Pleasure and Power: The Art of the Italian Renaissance

with Alison Cole and Arts Editor of the BBC Will Gompertz

Tuesday 19th January 19:00 at Waterstones Piccadilly

Tickets are £5 (redeemable against purchase of the books on the night) and are available in-store, by telephone 0207 851 2400 or email piccadilly@waterstones.com

 

Italian Renaissance Courts: Art, Pleasure and Power by Alison Cole, published by Laurence King in February 2016, is a richly illustrated study of the arts and culture of the Italian Renaissance courts, focusing on the five great secular courts of Naples, Urbino, Ferrara, Mantua and Milan and their complex web of political and artistic alliances.

Italian Renaissance Courts is an authoritative history exploring the relationship between art, pleasure and power at the great secular courts of the Italian Renaissance. Packed with fresh insights from Renaissance art historian Alison Cole, this book examines the complex motivations of the princes, lords, consorts and nobles who relied on artistic patronage to promote their legitimacy and authority. It also highlights the ambitions of the artists who ‘freely’ placed their extraordinary talents at their patron’s disposal.

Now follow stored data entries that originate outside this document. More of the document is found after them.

HSE12 predicts that a neutral Mg-on-Ag antisite in MgAgF4 in P21/c (24-atom cell) has a DOS near EF (about ±0.4 eV) of 0.154 states/eV per atom.
LDA gives WTi3O8 in C2, No. 5 a DOS near EF (about ±0.4 eV) of 0.671 states/eV per atom, a spin polarisation of the electronic states near the Fermi level of 23.58 % and a maximum atom-resolved spin moment of 0.302 μB.
r2SCAN predicts that La2Zn7Ga in P-4m2 has a DOS near EF (about ±0.4 eV) of 0.533 states/eV per atom.
PBEsol gives Hf at the Cr position in A15 Cr3Si (sublattice concentration 1/24) a DOS near EF (about ±0.4 eV) of 0.666 states/eV per atom.
PBEsol gives Fe at the Co position in Hf3Co2Zn3 in P31m, No. 157 (sublattice concentration 1/6) a DOS near EF (about ±0.4 eV) of 0.688 states/eV per atom.
r²SCAN+SOC predicts that CaMgAgGa in F-43m, No. 216 has a DOS near EF (about ±0.4 eV) of 0.414 states/eV per atom.
r2SCAN predicts that Pd at the Au position (site 2 of 2) in ScRhAu2 in I-4m2, No. 119 (sublattice concentration 1/16) has a DOS near EF (about ±0.4 eV) of 0.465 states/eV per atom.
BLYP predicts that a neutral Ca vacancy in Ca2Pt4SnSi3 in P-4m2 (30-atom cell) has a DOS near EF (about ±0.4 eV) of 0.462 states/eV per atom.
SOGGA gives Hf substituting for Ti (next to 12 Nb and 2 Ti) in Ti3Nb13 in Amm2 (1 in 6) a DOS near EF (about ±0.4 eV) of 1.475 states/eV per atom.
LDA gives a neutral In-site vacancy (site 1 of 3) in Ca2CoIn8 in P4/mmm, No. 123 (33 atoms per supercell) a DOS near EF (about ±0.4 eV) of 0.546 states/eV per atom.
rVV10 gives Nb at the Mo position in TaWMo2Se8 in Imm2, No. 44 (sublattice concentration 1/4) a DOS near EF (about ±0.4 eV) of 0.482 states/eV per atom.
HSE12 gives P at the S position (site 1 of 3) in NbW3S3Se5 in P3m1, No. 156 (sublattice concentration 1/9) a DOS near EF (about ±0.4 eV) of 0.248 states/eV per atom.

First-principles data

compound; space group; functional; remark; net magnetization [μB/atom]
BaCuSi2O6 (Han purple); #139; r²SCAN; -; 0.00
MnPRu; #62; r²SCAN; -; 0.00
RbAgSn; I4/mmm; r²SCAN; -; 0.00
TmRhGe; Pnma; r²SCAN; 4f moments left out; 0.00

First-principles data

| formula | space group | method | bulk modulus [GPa] |
|---|---|---|---|
| Co-Ru compound CoRu7 | #225 | SOGGA | 345 |
| In-Al-Bi compound In3AlBi4 | #160 | PET-OMAD-S (machine-learned potential) | 36 |
| BiInF4 | C2/c | PBEsol | 12 |
| BeCdGe2Sb4 | #82 | SevenNet-0 (machine-learned potential) | 42 |
| Rh-Cu compound RhCu3 | #47 | PET-OMat-S (machine-learned potential) | 169 |
| SrMgNI | P-3m1 | PET-MAD-S 1.6 (machine-learned potential) | 55 |
| K6Ag2IBr3 | #5 | HISS | 11 |
| Mg-Hf-Au-Zn compound MgHfAuZn | #216 | PET-OMat-S (machine-learned potential) | 103 |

Major artists and architects, from Mantegna and Pisanello to Bramante and Leonardo da Vinci, were commissioned to design, paint and sculpt, but also to oversee the court’s building projects and lavish entertainments. The court artist’s role was central to a society where art was a key transmitter of propaganda and tool of diplomacy. Bronze medallions, illuminated manuscripts, portraits and rich tapestries, inspired by sources as varied as Roman coins, Byzantine ivories and French chivalric romances, were treasured and traded. Palaces were decorated, extravagant public spectacles were staged and whole cities were redesigned to bring prestige and honour.

The ‘courtly’ styles that emerged from this intricate landscape are examined in detail, bringing to life the various regional identities and ‘modern’ trends they sought to represent. Building on its classic forerunner, Virtue and Magnificence: Art of the Italian Renaissance Courts (1995), this book draws on new and original scholarship to present a vivid picture of the art of this remarkable period.

Alison Cole is a Renaissance art historian, journalist and senior strategic adviser in the arts and cultural field. She has worked on the executive boards of some of the UK’s leading arts organizations and has also written several books. She lives and works in London.